As debate continues over the health of the advertising market next year, agency group Dentsu has thrown its hat in the ring. The Japanese business’ outlook for the industry looks fairly healthy (if slightly lower than other, similar forecasts) at a glance. Dentsu expects 3.8 percent growth in global ad spend next year, with 3.4 percent growth in its top 12 markets (Australia, Brazil, Canada, China, France, Germany, India, Italy, Japan, Spain, UK, US). And in these markets, the agency predicts that all major brand sectors will spend more on advertising in 2023 than they have this year.
But Dentsu says the majority of this growth will be down to inflation in media prices.
Linear TV in particular has seen steep inflation this year, with 21.1 percent inflation in the US, 19.0 percent in the UK, and 16.5 percent in Germany according to WFA figures. CTV inflation meanwhile hit 10.6 percent in the US, 12.3 percent in Canada, and 12.0 percent in India this year.

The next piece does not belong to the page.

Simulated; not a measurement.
{"formula": "BaLaCuSe3", "space_group": "Pnma", "property": "refractive index and optical absorption", "method": {"name": "r²SCAN+rVV10 by independent particles, moved to HSE06's gap, without excitons, local fields, phonons or spin–orbit coupling", "program": "dft", "known_error": "In our tests on 54 crystals with direct gaps over 1.2 eV, it missed the refractive index measured below the gap by 3% on average, while Abbe numbers were about a quarter too high, and absorption near the edge was often only half the measured."}, "notes": ["r²SCAN+rVV10 misplaces the f levels of La, so the transitions from or to them are unreliable.", "The onsets share the error of HSE06's gap. In our tests on 80 compounds of Cu or Ag, HSE06 missed the measured gap by 0.35 eV on average, and was usually too narrow.", "The remaining notes are on the crystal's structure and ground state.", "A crystal with this formula and space group has been made, but this one began from another, predicted structure, and needn't have the same arrangement of atoms.", "r²SCAN+rVV10 puts Cu's and Ag's filled d levels too high, so such a compound's gap is typically 0.6 to 1.1 eV too narrow, and can close."], "caution": "Some of these results are doubtful; see the notes after them.", "structure": {"cell": {"a": 11.772, "b": 4.385, "c": 12.194}, "sites": [["Ba", "4c", 0.1863, 0.25, 0.0046], ["La", "4c", 0.013, 0.25, 0.6828], ["Cu", "4c", 0.2559, 0.25, 0.2909], ["Se", "4c", 0.1108, 0.25, 0.4404], ["Se", "4c", 0.2758, 0.25, 0.7026], ["Se", "4c", 0.4517, 0.25, 0.3533]], "relaxed_in": "r²SCAN+rVV10", "starting_structure": "a calculated one from the Open Quantum Materials Database"}, "values": {"refractive_index_at_long_wavelengths": 2.66, "electronic_permittivity": 7.09, "refractive_index_at_589_nm": 2.97, "refractive_index_at_589_nm_by_polarisation": {"along a": 3.02, "along b": 2.98, "along c": 2.92}, "birefringence_at_long_wavelengths": 0.024, "birefringence_at_589_nm": 0.102, "abbe_number": null, "onset_of_direct_absorption_at_1_per_μm_eV": 1.94, "onset_above_band_gap_eV": 0.28, "onset_of_direct_absorption_at_10_per_μm_eV": 2.95, "direct_absorption_at_589_nm_per_μm": 1.8, "efficiency_of_an_ideal_solar_cell_0.5_μm_thick_by_direct_absorption_percent": 20.3}, "ground_state": {"method": "r²SCAN+rVV10", "program": "dft", "energy_above_hull_meV_per_atom": 0, "magnetic_order": "none"}, "notes_on_the_results": {"notes": ["Every transition is moved up by 0.54 eV, which makes the least direct gap 1.66 eV, as in HSE06. That is also its band gap.", "The transition across r²SCAN+rVV10's least direct gap, at Γ, is forbidden or nearly so: its Kane energy 2|p|²/m is under 0.01 eV. The first transition at that point whose mean Kane energy is 1 eV or more lies 1.06 eV higher.", "Some polarisation reaches 1 per μm at 1.85 eV, and at 2.24 eV all of them do, a spread of 0.39 eV. By axis, it is first reached at 2.13 eV along a, 2.24 eV along b and 1.85 eV along c.", "Up to 9 eV, the mean ε₂, smoothed by 0.1 eV, has peaks of 7.2 at 3.7 eV and 9.0 at 7.1 eV.", "Light of 589 nm lies above the direct gap, so the index there is the real part of a complex one, which we haven't tested and which can change fast with the wavelength. The mean index rises by 0.1895 from 656 to 486 nm, for an Abbe number of 10.4, which doesn't count, since the crystal absorbs at or near those wavelengths.", "Sunlight (AM1.5G) offers 23.8 mA/cm² above the band gap of 1.66 eV, of which a film 500 nm thick on a mirror, with no reflection at its front, absorbs 16.4. With only the radiative loss of a perfect absorber with that gap, a film's efficiency would be 20.3%."]}, "run_times": {"this_property": ["HSE06 single point with band energies (24 atoms, 24 k-points, bands at 2 k-points): 60 s on 32 vCPUs (Intel Xeon).", "r²SCAN+rVV10 single point with independent-particle optics (24 atoms, 32 k-points, 357 bands, k·p interpolation between the k-points): 8.3 min on 4 vCPUs (Intel Xeon).", "r²SCAN+rVV10 single point with independent-particle optics (24 atoms, 32 k-points, 1 k-point for the optics, 105 empty bands): 40 s on 16 vCPUs (Intel Xeon).", "Together these used 76 vCPU-minutes."]}}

Dentsu expects high levels of inflation to continue into next year, and credits it with the majority of growth overall. In Dentsu’s top 12 markets for example, ad spend at constant prices would be down by 0.6 percent next year, rather than up by 3.4 percent.

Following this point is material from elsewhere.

work of separation of 1.63 J/m² for this one", "ZnSnAs₂ ends, before relaxing and in one cell of its face, in ZnSnAs₂, ZnSnAs₂ at 2.2 Å", "TiSi₂ ends, before relaxing and in one cell of its face, in Si, Ti at 0.7 Å, Si at 1.4 Å, Si at 2.1 Å"], "other_endings": [], "bonding": "shortest distance across 2.33 Å (Si–As, the film's atom first); contacts within 1.17 times their covalent radii and 0.7 Å of both atoms' shortest: Si–As 3.4 per nm² at 2.33–2.49 Å, Si–Zn 3.4 per nm² at 2.42–2.63 Å, Ti–As 4.1 per nm² at 2.49–2.76 Å, Si–Sn 3.4 per nm² at 2.69–2.92 Å, Ti–Zn 2.1 per nm² at 2.88–3.04 Å, Ti–Sn 2.8 per nm² at 2.90–3.14 Å", "structure": {"cell_A": [[4.775, 6.757, 0.0], [-16.731, 6.757, 0.0], [0.0, 0.0, 48.0]], "symbols": "As Zn Sn As As Zn Sn As As Zn Sn As As Zn Sn As As Zn Sn As As Zn Sn As As Zn Sn As As Zn Sn As As Zn Sn As As Zn Sn As As Zn Sn As As Zn Sn As As Zn Sn As As Zn Sn As As Zn Sn As As Zn Sn As As Zn Sn As As Zn Sn As As Zn Sn As As Zn Sn As As Zn Sn As As Zn Sn As As Zn Sn As As Zn Sn As As Zn Sn As As Zn Sn As As Zn Sn As As Zn Sn As As Zn Sn As As Zn Sn As As Zn Sn As As Zn Sn As As Zn Sn As Si Ti Si Si Ti Si Si Ti Si Si Ti Si Si Ti Si Si Ti Si Si Ti Si Si Ti Si Si Ti Si Si Ti Si Si Ti Si Si Ti Si Si Ti Si Si Ti Si Si Ti Si Si Ti Si Si Ti Si Si Ti Si Si Ti Si Si Ti Si Si Ti Si Si Ti Si Si Ti Si Si Ti Si Si Ti Si Si Ti Si Si Ti Si Si Ti Si Si Ti Si Si Ti Si Si Ti Si Si Ti Si Si Ti Si Si Ti Si Si Ti Si Si Ti Si Si Ti Si Si Ti Si Si Ti Si Si Ti Si Si Ti Si Si Ti Si", "substrate_atoms": 132, "positions_from_the_learned_potential_A": [[-9.48, 4.08, 7.14], [-6.89, 9.85, 7.81], [-9.19, 6.59, 7.77], [-6.96, 7.55, 7.09], [-8.32, 11.08, 9.32], [-6.06, 6.8, 9.27], [-3.58, 10.11, 9.39], [-3.69, 7.49, 9.53], [-7.22, 7.52, 11.36], [-9.55, 6.75, 11.5], [-7.17, 10.14, 11.48], [-9.49, 4.29, 11.58], [-3.53, 7.68, 13.44], [-10.76, 10.14, 13.54], [-5.98, 6.76, 13.54], [-8.43, 10.9, 13.64], [-9.62, 4.14, 15.51], [-7.17, 10.14, 15.61], [-9.56, 6.76, 15.61], [-7.12, 7.68, 15.71], [-8.31, 11.06, 17.58], [-5.98, 6.76, 17.68], [-10.76, 10.14, 17.68], [-3.65, 7.52, 17.78], [-7.23, 7.52, 19.65], [-9.56, 6.76, 19.75], [-7.17, 10.14, 19.75], [-9.5, 4.3, 19.84], [-3.53, 7.68, 21.72], [-3.59, 10.14, 21.82], [-5.98, 6.76, 21.82], [-8.43, 10.9, 21.91], [-9.62, 4.19, 23.71], [-7.1, 10.12, 23.77], [-9.58, 6.78, 23.88], [-7.16, 7.73, 23.91], [-8.12, 10.99, 25.75], [-13.16, 6.65, 25.8], [-10.59, 10.16, 25.76], [-3.74, 7.57, 25.94], [-6.56, 7.73, 28.05], [-10.18, 6.95, 28.21], [-7.44, 10.27, 28.24], [-9.41, 4.48, 27.95], [-11.87, 10.83, 7.14], [-14.06, 9.85, 7.81], [-11.58, 13.34, 7.77], [-14.13, 7.55, 7.09], [1.25, 4.32, 9.32], [-13.23, 6.8, 9.27], [-10.75, 10.11, 9.39], [-10.86, 7.49, 9.53], [-14.39, 7.52, 11.36], [-11.95, 13.5, 11.5], [-14.34, 10.14, 11.48], [-11.88, 11.05, 11.58], [-10.7, 7.68, 13.44], [-1.2, 3.38, 13.54], [-13.15, 6.76, 13.54], [1.14, 4.14, 13.64], [-12.01, 10.9, 15.51], [2.39, 3.38, 15.61], [-0.0, 0.0, 15.61], [-14.29, 7.68, 15.71], [1.25, 4.3, 17.58], [-13.15, 6.76, 17.68], [-1.2, 3.38, 17.68], [-10.81, 7.52, 17.78], [-14.4, 7.52, 19.65], [-0.0, 0.0, 19.75], [2.39, 3.38, 19.75], [-11.9, 11.06, 19.84], [-10.7, 7.68, 21.72], [-10.76, 10.14, 21.82], [-13.15, 6.76, 21.82], [1.14, 4.14, 21.91], [-12.06, 10.92, 23.76], [2.34, 3.41, 23.96], [4.72, 6.77, 23.94], [-14.34, 7.7, 23.98], [1.27, 4.29, 26.03], [1.13, 6.77, 26.06], [-1.15, 3.29, 25.94], [-10.89, 7.58, 26.01], [-14.18, 6.79, 28.02], [4.6, 6.8, 28.46], [1.93, 3.59, 28.56], [-10.53, 11.21, 28.16], [-2.31, 4.08, 7.14], [-4.5, 3.09, 7.81], [-2.02, 6.59, 7.77], [0.21, 7.55, 7.09], [-5.92,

Obviously, without media inflation it’s possible that advertisers would spend the same amount, and just buy more media overall with the same spend.
But the distinction is important. In those top 12 markets where growth is expected to be entirely driven by inflation, that means advertisers will actually be buying less inventory overall. If that falls evenly across media owners, the impact on them won’t be too bad – they might sell less inventory, but they’ll get more money for it. But it may well fall unevenly, with advertisers cutting or pausing spend in whichever channels are proving least effective. So even if ad spend overall is growing, we may well see some media owners faring much better than others.
Peter Huijboom, global CEO for media and global clients at Dentsu International, said tough economic conditions will play a significant role in media owners’ decisions. “With the increased
business focus on immediate gains to help ride out this temporary economic slowdown, we should expect to see more performance campaigns prioritised, which in turn will impact the channel mix,” he said. “This is likely to be one of the main reasons we are seeing such strong growth in digital in the short term, taking up a large percentage of all spend in 2023.”
But Hujiboom also expects plenty of appetite for new media solutions, particularly as agencies and advertisers focus more on sustainability. “As we move into 2023, we predict that we will experience the same levels of creative thinking in plans, the emergence of new media solutions and an even greater emphasis on sustainable advertising,” he said.